LPC eradicates ISA for a 4-bit, 33MHz bus, a clock, and a handshake signal. The 33MHz clock is not an accident. Rather it is meant to be derived directly from the PCI clock. The signaling bandwidth of 16.5 MB/s (33MHz * 0.5 Bytes) is very close to ISA’s 16MB/s (8MHz * 2 Bytes). Handshakes are handled through the data pins, though they require very little silicon logic.

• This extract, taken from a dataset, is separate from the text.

and by at most 3.", "separate_reactants": {"about": "The zero of every level is the cluster alone at 1 mol/L, and the etchant together with its waters at 13.8 mol/L, which is pure water's 55.3 shared among such clusters, each in the continuum.", "cluster": {"centre": "Si3", "centre's_charge": 1.93, "centre's_neighbours": [{"atoms": "Si3–N2", "group": "NH(B), which leaves", "length_ang": 1.727, "bond_order": 0.69, "charge": -0.98, "hydrogen_bonds_accepted": 0}, {"atoms": "Si3–O4", "group": "OH", "length_ang": 1.638, "bond_order": 0.76, "charge": -0.91, "hydrogen_bonds_accepted": 0, "angle_from_the_leaving_atom": 103}, {"atoms": "Si3–O5", "group": "OH", "length_ang": 1.637, "bond_order": 0.75, "charge": -0.91, "hydrogen_bonds_accepted": 0, "angle_from_the_leaving_atom": 113}, {"atoms": "Si3–O6", "group": "OH", "length_ang": 1.637, "bond_order": 0.75, "charge": -0.91, "hydrogen_bonds_accepted": 0, "angle_from_the_leaving_atom": 114}], "highest_filled_eV": -10.914, "lowest_empty_eV": 0.656}, "etchant_with_its_waters": {"molecules": "4 H₂O", "highest_filled_eV": -11.552}}, "mechanism": "associative: the centre takes a new group, and the bond breaks afterwards", "lowest_path_found": [{"point": "the reactants' complex", "molecules": "BSiH₆NO₃ + 4 H₂O", "free_energy_at_25_C_kJ_per_mol": {"ωB97M-V": 13.1, "PBE0-D3(BJ)": 8.8, "r²SCAN-D4": 7.7, "LC-ωPBE-D3(BJ)": 16.0, "CCSD(T)": 15.1, "ωB97M-V in C-PCM": 11.0}, "energy_without_thermal_terms_by_ωB97M-V_kJ_per_mol": -41.2, "centre": "Si3", "centre's_charge": 1.91, "centre's_neighbours": [{"atoms": "Si3–N2", "group": "NH(B), which leaves", "length_ang": 1.727, "bond_order": 0.71, "charge": -0.97, "hydrogen_bonds_accepted": 0}, {"atoms": "Si3–O4", "group": "OH", "length_ang": 1.629, "bond_order": 0.78, "charge": -0.94, "hydrogen_bonds_accepted": 0, "angle_from_the_leaving_atom": 110}, {"atoms": "Si3–O5", "group": "OH", "length_ang": 1.63, "bond_order": 0.79, "charge": -0.93, "hydrogen_bonds_accepted": 0, "angle_from_the_leaving_atom": 105}, {"atoms": "Si3–O6", "group": "OH", "length_ang": 1.658, "bond_order": 0.7, "charge": -0.88, "hydrogen_bonds_accepted": 1, "angle_from_the_leaving_atom": 111}]}, {"point": "saddle 1", "what": "Between the two ends of its descents, Si3–O7 forms, H17 moves from O7 to O10 and H23 moves from O10 to O9.", "unstable_mode_per_cm": "688i", "that_mode_mostly_changes": ["O9–H23", "O10–H23"], "free_energy_at_25_C_kJ_per_mol": {"ωB97M-V": 94.9, "PBE0-D3(BJ)": 85.6, "r²SCAN-D4": 76.6, "LC-ωPBE-D3(BJ)": 92.8, "CCSD(T)": 103.3, "ωB97M-V in C-PCM": 100.3}, "energy_without_thermal_terms_by_ωB97M-V_kJ_per_mol": 38.2, "note": "By ωB97M-V, with the thermal terms, it lies under a neighbouring minimum, and so is no barrier from that side.", "centre": "Si3", "centre's_charge": 1.84, "centre's_neighbours": [{"atoms": "Si3–N2", "group": "NH(B), which leaves", "length_ang": 1.785, "bond_order": 0.65, "charge": -0.94, "hydrogen_bonds_accepted": 0}, {"atoms": "Si3–O4", "group": "OH", "length_ang": 1.709, "bond_order": 0.65, "charge": -0.89, "hydrogen_bonds_accepted": 1, "angle_from_the_leaving_atom": 119}, {"atoms": "Si3–O5", "group": "OH", "length_ang": 1.707, "bond_order": 0.65, "charge": -0.88, "hydrogen_bonds_accepted": 1, "angle_from_the_leaving_atom": 123}, {"atoms": "Si3–O6", "group": "OH", "length_ang": 1.753, "bond_order": 0.59, "charge": -0.96, "hydrogen_bonds_accepted": 0, 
halomethanes, three hydrides and three carbonyls), ωB97M-V is off by a mean of 0.25 eV (2.1%), which passes the limit of 3% that was set beforehand, as do its trends. It had no case like this one, so this counts as unchecked.", "Vertical affinities and the other thresholds have no check of their own."], "check_of_the_search": "120 of these molecules, of up to 25 atoms, were drawn at random and calculated again from other starts, with twice the search. Of 63 main-group ones, 59 kept their ionisation energies and adiabatic affinity within 0.05 eV (about 0.5% of an ionisation energy), and in 1 a value changed by over 0.2 eV or only one search found the ion. Of 57 with a transition metal, 54 kept their ionisation energies and adiabatic affinity within 0.05 eV (about 0.5% of an ionisation energy), and in none a value changed by over 0.2 eV or only one search found the ion.", "check_in_a_second_code": "Psi4 1.11 repeated ωB97M-V's single points for 56 small molecules drawn at random, from its own first guess and with no search for the electronic state. Of 99 adiabatic ionisation energies and affinities, 88 agree within 0.02 eV (about 0.2% of an ionisation energy, or 1% of an affinity), and 9 differ by over 0.1 eV. In 8 of those Psi4's total energies are the higher, as they would be if it stopped in a higher state. The median difference is 0.3 meV. ", "doubts": ["Some of these results are doubtful; see the notes after them."], "ionisation": {"vertical_ionisation_energy": {"eV": {"ωB97M-V": 8.86, "PBE0-D3(BJ)": 8.7, "r²SCAN-D4": 8.59, "B2GP-PLYP-D3(BJ)": 8.75, "CCSD(T)": 8.74}, "agreement": "They agree on its sign, and span 0.27 eV (3% of ωB97M-V's).", "of_which_eV": {"spin–orbit": 0.02}}, "adiabatic_ionisation_energy": {"the_ion_is": "rearranged", "eV": {"ωB97M-V": 8.24, "PBE0-D3(BJ)": 8.14, "r²SCAN-D4": 8.28, "B2GP-PLYP-D3(BJ)": 8.16, "CCSD(T)": 8.19}, "agreement": "They agree on its sign, and span 0.14 eV (2% of ωB97M-V's).", "of_which_eV": {"zero-point": -0.03, "spin–orbit": 0.01}}, "the_ion's_relaxation_from_the_neutral's_structure_in_ωB97M-V_eV": -0.57, "the_orbital_that_is_emptied_in_ωB97M-V": {"percent_on": {"Ru 4d": 78, "Cl 3p": 17}, "rms_radius_Å": 1.4, "without_that_electron_it_is_a": "triplet"}, "notes": ["RuH2Cl⁺ has 1 new H–H contact at a bonding distance (0.78 Å).", "A spectrum is unlikely to show the adiabatic value, since that form is so unlike the neutral, and a barrier may lie between them.", "In the search's def2-SVP, the lowest form with the neutral's bonds is a triplet 0.5 eV higher, which may not be a minimum."]}, "attachment": {"vertical_electron_affinity": {"eV": {"ωB97M-V": 1.45, "PBE0-D3(BJ)": 1.35, "r²SCAN-D4": 1.34, "B2GP-PLYP-D3(BJ)": 1.47, "CCSD(T)": 1.51}, "agreement": "They agree on its sign, and span 0.17 eV (12% of ωB97M-V's).", "of_which_eV": {"spin–orbit": -0.01}}, "adiabatic_electron_affinity": {"eV": {"ωB97M-V": 2.38, "PBE0-D3(BJ)": 2.28, "r²SCAN-D4": 2.28, "B2GP-PLYP-D3(BJ)": 2.35, "CCSD(T)": 2.4}, "agreement": "They agree on its sign, and span 0.12 eV (5% of ωB97M-V's).", "of_which_eV": {"zero-point": 0.09, "spin–orbit": 0.0}}, "anion's_vertical_detachment_energy": {"eV": {"ωB97M-V": 2.51, "PBE0-D3(BJ)": 2.33, "r²SCAN-D4": 2.33, "B2GP-PLYP-D3(BJ)": 2.49, "CCSD(T)": 2.48}, "agreement": "They agree on its sign, and span 0.18 eV (7% of ωB97M-V's).", "of_which_eV": {"spin–orbit": 0.01}}, "the_ion's_relaxation_from_the_neutral's_structure_in_ωB97M-V_eV": -0.83, "the_extra_electron's_orbital_in_the_relaxed_anion_in_ωB97M-V": {"percent_on": {"Ru 4d": 69, "Ru 5s": 24, "Cl 3p": 5}, "rms_radius_Å": 1.5, "without_that_electron_it_is_a": "quartet"}}, "breaking": {"a_threshold_is": "The least energy that an electron has to bring, for two parts at rest in their lowest forms. An ion can appear later than that, since no barrier or rate of breaking is calculated, and attachment happens only at the molecule's resonances, which aren't calculated either. A negative threshold means that the step gives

Let’s have a look at what LPC brings us:

  • LAD[3:0] – 4-bit data
  • LCLK – 33MHz clock
  • #LFRAME – Start of frame handshake

Signaling and handshakes happen within a frame. A frame is a predefined sequence of handshakes and data transfers. Somewhere within the frame we transfer the actual data byte. Let’s take a look at what a typical frame looks like:error_in_lpc

A bit cryptic until we put some meaning into the signaling:

error_lpc

 

Aaah! Much better. Here’s what happens:

  • #LFRAME starts a new frame.
  • LAD is at 0x0, which indicates the start of a cycle for a target.
  • In the next cycle, we put 0x4 on the LAD pins. This indicates we want to start a memory read.
  • The next 8 cycles are the memory address: 0xFFBC0000. This is the JEDEC address for reading the manufacturer ID.
  • Next, we start a turnaround cycle (TAR) which transfers the control of the bus to the target.

The TAR cycle is supposed to last two clocks. We drive the pins high during the first clock, then float them with a pull-up in the next clock. The chip is supposed to wait until the third clock to send us a SYNC (LAD[3:0] driven low). And the first problem: the SST 49LF080A is guilty of violating the LPC spec. It does not wait for the third clock to send the SYNC. It most likely implements an internal delay, and completely ignores the TAR cycle. It’s these sort of unexpected problems that have prompted me allocated a lot of time in my GSoC project to figuring out how to master the LPC bus. This problem will most likely require ARM assembly blackmagic to more closely match the timing to that of a 33MHz clock.

After the skipped clock, everything looks fine though (If one clock early can really be considered “fine”). We get 0xBF in the data cycle, which is SST’s manufacturer ID. Success!